The difficulty is that there are not many problem solvers who want to sit in the eye of the storm either independently or interdependently and “take it on”.  We are in a wounded world of avoiders, defenders, and fair weather seekers.  It is not easy to find that special someone who is well-versed in the matters of handling difficulties with a level head and heart.  Many of us look, connect, sense a little trouble, and move onward.  In established relationships, some are healthy teams of trouble shooters, but many marriages are filled with land mines and danger zones that are delicately side-stepped to stay “happy” together.

Stay Awake:  I encourage all of us to really look at all of the things that scare us–the people, places, things, experiences, memories, and ideas.  Sometimes they are hard to conjure up as we have become desensitized.  Sometimes we don’t know what we don’t know until someone points it out to us.  However, when we are ready, it helps to get raw and vulnerable and find out what frightens us, why it hurts us, and then start examining how to address it each and every time it happens… because it will happen over and over again until the day we die.  It means responding, and not reacting.  As well, when we are awake to it, we can stop asking everyone around us to walk on eggshells to avoid hurting us, and start getting a bit stronger about dealing with what real life experiences have the potential of giving us both good and bad.  It puts us in charge of our own life experiences and what we believe about it.

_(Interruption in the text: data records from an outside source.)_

Neural-network predictions for known or invented materials (not calculations):

ML-r2SCAN+rVV10 with HSE06 band edges run on Sn(100) contact to 1L MoSi2N4 (remark: this method failed a lab check) finished: n-type SBH = 0.44 eV
ML-r2SCAN run on In16Ag10SeO (space group I-4, #82) finished: ΔHf = -0.11 eV per atom
ML-r2SCAN+rVV10 with HSE06 band edges run on Al(111) on CaMoO4(112) finished: n-type SBH = 0.46 eV
ML-r2SCAN+rVV10 with HSE06 band edges run on Sb(01-12) contact to 1L PdSe2 (remark: this method failed a lab check) finished: n-type SBH = 0.74 eV
ML-r2SCAN run on YScSeS (space group R3m) finished: estimated bandgap energy = 0.00 eV
ML-r2SCAN+rVV10 with HSE06 band edges run on Re(0001) on LaInO3(010) (orthorhombic perovskite structure) finished: n-type SBH = 1.55 eV
ML-r2SCAN+U and HSE06 run on Sr7MgW16O48 (space group C2/m, #12) finished: static relative permittivity = 13.3
ML-PBEsol run on CaMnIr4 (space group Fd-3m) finished: bulk modulus B0 = 219 GPa
ML-r2SCAN with HSE06 band edges run on CuWO4 (space group I41/a), interstitial W, in the growth that favours it most (remark: further charges may be stable) finished: formation energy (EF = Eg/2) = 3.10 eV
ML-r2SCAN run on Lu2O3 (space group Ia-3), neutral Lu vacancy, Lu-rich finished: E_f = 14.05 eV
ML-r2SCAN run on Y4MgZn2Ga (space group R-3m), (01-18) surface finished: surface energy σ = 1.14 J/m²
ML-r2SCAN run on a-Al2O3-B2O3-SiO2 (21.4 mol% B2O3 and 21.4 mol% SiO2, balance Al2O3) (remark: a learned potential made the glass) finished: static dielectric constant = 6.64
ML-r2SCAN run on CuCd2GaTe4 (space group I-42m) finished: r2SCAN high-frequency relative permittivity = 9.5
ML-r2SCAN run on amorphous SiO2/HfO2 with an oxide layer of 75% Sc and 25% Sr (remark: a learned potential made the glass; this method failed a lab check; the HfO2 is largely crystalline) finished: ΔVT = -0.453 V
ML-r2SCAN run on TbLa2Co9 (space group R-3m), (02-21) surface finished: surface energy σ = 1.37 J/m²
ML-r2SCAN run on Zr2WCoOs4B2 (space group P4/mmm, #123) finished: bulk modulus B0 = 287 GPa
ML-r2SCAN run on largely disordered AlTa/a-Al2O3 gate stack (remark: a learned potential made the glass; this method failed a lab check) finished: metal gate effective work function = 3.79 eV
ML-r2SCAN run on Hf2SiP3 (space group P-4m2, #115), neutral V_{P} defect, P-rich finished: E_f = 1.52 eV
ML-r2SCAN run on BiTa (01-12) (space group R-3m, #166) finished: work function = 4.19 eV
ML-r2SCAN+rVV10 run on CaO2(001) (I4/mmm) covered by MgB9N(0001) (R-3m) (remark: this method failed a lab check) finished: ideal work of separation (W_sep) = 4.89 J/m²
ML-r2SCAN with HSE06 band edges run on AgAlSeS (space group Cc, #9), In_{Al} defect (remark: further charges may be stable) finished: trap level Et − Ev (0/1−) = 2.72 eV
ML-HSEsol run on Ag3AlP2 (space group Cmce, #64) finished: static relative permittivity = 17.7
ML-HSE06 run on Ba2LaNaF8 (space group I4/mmm, #139) finished: estimated bandgap energy = 8.87 eV
ML-r2SCAN run on AlNbRu2 (space group Fm-3m), (331) surface finished: work function = 4.31 eV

Let’s stand away from the edge so that we don’t feel as if we are on this dangerous precipice each and every time trouble arises with the fear of falling over.  Better yet, let’s make sure that there never comes a time that we feel the need to jump off.

The self is a mystery. In our efforts to pin it down or make it safe, we dissociate ourselves from our complete experience of whatever it is or is not” (Mark Epstein, The Trauma of Everyday Life).